The rhetorical question addressed by a panel at the Australian Directors Guild conference in Sydney on Thursday was: Do We Really Need Directors?

Aside from the obvious affirmation of the directors’ pivotal role in the creative process, there were some telling observations from the panellists.

Veteran filmmaker Fred Schepisi asserted the director’s power is at its peak from the first day of the shoot until the last day, but after that the producers or US studio can assert control. The director can fire any cast member in the first three weeks, he said, but any attempt to do so after that would probably result in the director getting the bullet.

He recalled that half the $US9 million budget for Last Orders, his 2001 drama about a bunch of guys mourning the death of their mate of 50 years, promised from a German film fund never materialised.

In the final week of shooting Schepisi had not received a cent. The cast and crew threatened to sue the producer who was supposed to access the German fund and, said Fred, “I sort of got paid.”

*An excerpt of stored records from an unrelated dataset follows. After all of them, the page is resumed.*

Computed values

AlH(CH3CH(CH3)O) adsorbed on Al-terminated Al3Ti(110)
functional: rev-vdW-DF2
net atoms-in-molecules (AIM) charge of the adsorbate: -0.53 e
work function change upon adsorption at one adsorbate per 1.4 nm²: -0.32 eV
harmonic ν_max of the adsorbate: 3019 cm^-1

TMA on the clean ZrN(100) surface, coverage 0.73 per nm², intact
functional: r2SCAN+rVV10
net QTAIM charge of the adsorbate: -0.03 e
ΔΦ: 0.16 eV

HF adsorbed on bare W(110), coverage 0.88 per nm², intact
functional: r2SCAN+rVV10
remark: at best metastable, as a reacted form is lower in r2SCAN+rVV10
net QTAIM charge of the adsorbate: -0.09 e
ΔΦ: -0.08 eV

Hf(NEt2)4 adsorbed on bare β-Mo2N(001), coverage 0.69 per nm², intact
functional: r2SCAN+rVV10
remark: the surface is metastable, as it has a lower form
net QTAIM charge of the adsorbate: -0.32 e
ΔΦ: -1.19 eV

SiMe3(NEt2) adsorbed on amorphous SiO2 with 4.1 OH per nm², coverage 0.69 per nm², intact
functional: r2SCAN+rVV10
remark: one small patch, and a learned potential made the glass; the surface is metastable, as it has a lower form; at best metastable, as a reacted form is lower in r2SCAN+rVV10
net QTAIM charge of the adsorbate: 0.13 e
ΔE_vac on adsorption: -0.64 eV

MoO2Cl2 on O-terminated TiN(111), with 1 ML O in the next-layer N sites and 1/3 of the O atoms capped by H, coverage 1.08 per nm², intact
functional: r2SCAN+rVV10
remark: an idealized termination
net QTAIM charge of the adsorbate: -0.54 e
ΔΦ: 1.96 eV
magnitude of the net Hirshfeld spin moment on the adsorbate: 0.70 μB

CH3N(CH)CH2 on Al-terminated RuAl(100)
functional: rev-vdW-DF2
net atoms-in-molecules (AIM) charge of the adsorbate: -2.06 e
work function change upon adsorption at one adsorbate per 1.07 nm²: -0.06 eV
harmonic ν_max of the adsorbate: 3010 cm^-1

PH3 adsorbed on chlorinated monoclinic HfO2(-111), with 2.3 terminal Cl and 6.9 bridging Cl per nm², coverage 0.76 per nm², intact
functional: r2SCAN+rVV10
net QTAIM charge of the adsorbate: 0.02 e
ΔE_vac on adsorption: -0.19 eV

acac adsorbed on Al-terminated θ-CuAl2(001) precovered with 10.9 O per nm², 1.83 nm² cell, acac: acetylacetonate
functional: rev-vdW-DF2
remark: the surface itself rearranges; the layer rearranges into a higher form than its reference, and a lower one may exist; an adsorbed state may be short-lived; the layer has a lower arrangement that the search missed
net atoms-in-molecules (AIM) charge of the adsorbate: -2.48 e
Δφ on adsorption: -0.45 eV
harmonic ν_max of the adsorbate: 3044 cm^-1

SiOC(CH3)(CHC(CH3)(O)) adsorbed on Rh(111)
functional: rev-vdW-DF2
net atoms-in-molecules (AIM) charge of the adsorbate: 0.42 e
work function change upon adsorption at one adsorbate per 1.01 nm²: -0.66 eV
harmonic ν_max of the adsorbate: 3056 cm^-1

H2 adsorbed on (112)-oriented, Si-terminated tetragonal MoSi2 after prior adsorption of 14.5 O atoms/nm², 1.24 nm² cell
functional: rev-vdW-DF2
remark: the surface itself rearranges; the layer has a lower arrangement that the search missed; may include a further rebuilding of the surface
net atoms-in-molecules (AIM) charge of the adsorbate: 0.00 e
Δφ on adsorption: -0.04 eV
harmonic ν_max of the adsorbate: 4255 cm^-1

PH3 on Si(110) whose top Si atoms each carry one H, coverage 0.80 per nm², intact
functional: r2SCAN+rVV10
net QTAIM charge of the adsorbate: 0.00 e
ΔE_vac on adsorption: -0.13 eV

Ru(cymene)(tmm) adsorbed on Ru(0001) precovered with 10.1 H per nm², 1.59 nm² cell, cymene: p-cymene, tmm: trimethylenemethane
functional: rev-vdW-DF2
remark: the search may have missed a lower arrangement of the layer
net atoms-in-molecules (AIM) charge of the adsorbate: 0.04 e
Δφ on adsorption: -1.17 eV
harmonic ν_max of the adsorbate: 3125 cm^-1

Pt(MeCp)Me3 adsorbed on bare Mo(110), coverage 0.89 per nm², intact
functional: r2SCAN+rVV10
remark: partly dissociated, with a bond stretched by over 18%
net QTAIM charge of the adsorbate: -1.73 e
ΔΦ: -0.82 eV

adsorbed SiBr2CH3 on the silicon-terminated (210) surface of HfSi (indexed with b < c < a)
functional: rev-vdW-DF2
net atoms-in-molecules (AIM) charge of the adsorbate: -0.71 e
work function change upon adsorption at one adsorbate per 1.07 nm²: 0.01 eV
harmonic ν_max of the adsorbate: 3036 cm^-1

HCl on clean β-Si3N4(10-10), coverage 0.76 per nm², intact
functional: r2SCAN+rVV10
remark: at best metastable, as a reacted form is lower in r2SCAN+rVV10
net QTAIM charge of the adsorbate: 0.06 e
ΔE_vac on adsorption: -0.62 eV

Hf(NEtMe)4 adsorbed on bare C54-TiSi2(001), coverage 0.64 per nm², intact
functional: r2SCAN+rVV10
remark: the thin slab distorts; the surface is metastable, as it has a lower form
net QTAIM charge of the adsorbate: -0.28 e
ΔΦ: -0.80 eV

Co(tmeda)Cl adsorbed on Co/Si-terminated CoSi(100) precovered with 16.6 Si per nm², 1.56 nm² cell, tmeda: tetramethylethylenediamine
functional: rev-vdW-DF2
remark: an adsorbed state may be short-lived
net atoms-in-molecules (AIM) charge of the adsorbate: -0.55 e
Δφ on adsorption: -1.12 eV
harmonic ν_max of the adsorbate: 3058 cm^-1

CCC on Si-terminated TaSi2(10-12)
functional: rev-vdW-DF2
remark: the surface itself rearranges
net atoms-in-molecules (AIM) charge of the adsorbate: -2.58 e
work function change upon adsorption at one adsorbate per 1.53 nm²: -0.09 eV
harmonic ν_max of the adsorbate: 1584 cm^-1

CoCp(CO)2 adsorbed on hydroxylated monoclinic ZrO2(-111), with 4.5 bridging OH per nm², coverage 0.75 per nm², intact
functional: r2SCAN+rVV10
net QTAIM charge of the adsorbate: -0.01 e
ΔE_vac on adsorption: -0.67 eV

CHCHO/Pt(111)
functional: rev-vdW-DF2
net atoms-in-molecules (AIM) charge of the adsorbate: -0.23 e
work function change upon adsorption at one adsorbate per 1.29 nm²: -0.52 eV
harmonic ν_max of the adsorbate: 2995 cm^-1

CH3CH(CH3)NCHCHNC(CH)CH3(ads) on NiAl(110) with Al/Ni termination
functional: rev-vdW-DF2
net atoms-in-molecules (AIM) charge of the adsorbate: -1.96 e
work function change upon adsorption at one adsorbate per 1.64 nm²: -0.75 eV
harmonic ν_max of the adsorbate: 3035 cm^-1

SiH3/NiSi(111) (Ni/Si termination, acac precoverage 1.9 × 10¹⁴ cm⁻²), 1.54 nm² cell, acac: acetylacetonate
functional: rev-vdW-DF2
net atoms-in-molecules (AIM) charge of the adsorbate: -0.04 e
Δφ on adsorption: 0.04 eV
harmonic ν_max of the adsorbate: 2135 cm^-1

Al(CH3CH(CH2)CH3)3Cl adsorbed on Al/Rh-terminated RhAl(110)
functional: rev-vdW-DF2
net atoms-in-molecules (AIM) charge of the adsorbate: -0.60 e
work function change upon adsorption at one adsorbate per 1.77 nm²: -0.35 eV
harmonic ν_max of the adsorbate: 3009 cm^-1

MoO2Cl2 adsorbed on bare InP(110), coverage 0.68 per nm², intact
functional: r2SCAN+rVV10
net QTAIM charge of the adsorbate: -0.54 e
ΔE_vac on adsorption: 0.43 eV

atomic H adsorbed on Ge(100)-(2×1), with one OH and one H on each dimer, and every OH on the same side of the row, coverage 0.78 per nm²
functional: r2SCAN+rVV10
remark: at best metastable, as a reacted form is lower in r2SCAN+rVV10; a bond of the surface opens
net QTAIM charge of the adsorbate: -0.32 e
ΔE_vac on adsorption: -0.09 eV
magnitude of the net Hirshfeld spin moment on the adsorbate: 0.02 μB

atomic F on Si-precovered Ir(111) (16.5 Si/nm²), 1.03 nm² cell
functional: rev-vdW-DF2
remark: the layer has a lower arrangement that the search missed; the layer is metastable
net atoms-in-molecules (AIM) charge of the adsorbate: -0.86 e
Δφ on adsorption: 0.26 eV
harmonic ν_max of the adsorbate: 633 cm^-1

methanol/Ni(111) adsorption system with a clean substrate surface, coverage 1.20 per nm², intact
functional: r2SCAN+rVV10
net QTAIM charge of the adsorbate: 0.02 e
ΔΦ: -0.93 eV
magnitude of the net Hirshfeld spin moment on the adsorbate: 0.02 μB

Co(acac) adsorbed on Si-terminated CoSi2(111), acac: acetylacetonate
functional: rev-vdW-DF2
net atoms-in-molecules (AIM) charge of the adsorbate: -0.86 e
work function change upon adsorption at one adsorbate per 1.12 nm²: -0.65 eV
harmonic ν_max of the adsorbate: 3081 cm^-1

SiIOC(CH3)(CHC(CH3)(O)) adsorbed on Si-terminated NiSi2(111)
functional: rev-vdW-DF2
net atoms-in-molecules (AIM) charge of the adsorbate: -1.19 e
work function change upon adsorption at one adsorbate per 1.15 nm²: -0.09 eV
harmonic ν_max of the adsorbate: 3062 cm^-1

Sc(CH3NCH2)(N(CH3)2)2 adsorbed on Sc/Si-terminated ScSi(010) (axes c < a < b)
functional: rev-vdW-DF2
remark: the program warned about an electronic state
net atoms-in-molecules (AIM) charge of the adsorbate: -1.11 e
work function change upon adsorption at one adsorbate per 1.6 nm²: -0.08 eV
harmonic ν_max of the adsorbate: 3017 cm^-1

cyclic CH2CH2CHCHCH adsorbed on Al-terminated Al3Ta(110)
functional: rev-vdW-DF2
net atoms-in-molecules (AIM) charge of the adsorbate: -0.83 e
work function change upon adsorption at one adsorbate per 1.4 nm²: -0.17 eV
harmonic ν_max of the adsorbate: 3064 cm^-1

In a discussion about the difficulties of being both a producer and distributor, Schepisi fired a broadside at Screen Australia, noting tartly that a recent  application for funding was rejected because he applied as a producer and the agency did not regard him as a producer.

Schepisi said he reminded the agency he had both produced and directed a large slate of films including The Devil’s Playground, The Chant of Jimmie Blacksmith, Last Orders, Six Degrees of Separation and The Russia House.

Schepisi urged the ADG to emulate its US counterpart Directors Guild of America by negotiating royalties for its members and giving directors first and second cut and the preview cut before the producer or studio gets involved. The ADG is seeking to be registered as a union with Fair Work Australia which would enable it to negotiate better terms and conditions.

Transmedia director/producer and ADG board member Michaela Ledwidge suggested the guild open its ranks to directors who work outside the system in areas such as interactive media and installations and reality games.

ADG executive director Kingston Anderson repeated his lament that many TV directors feel they are not respected and are earning the same money as five years ago.

Producer Brian Rosen, whose latest film is Sarah Spillane's Around the Block, said, “Directors are here to stay forever; you have to have someone who has a central vision.”

Rosen said the biggest problem facing the film industry is that most budgets make no provision for reshoots which the director discovers are warranted during post production. Reshoots can cost $20,000-$30,000 or up to $100,000 but there is no money left for that.

Veteran filmmaker Mike Thornhill accused the funding bodies of favouring producers, claiming, “It sets them up and it tears them down.”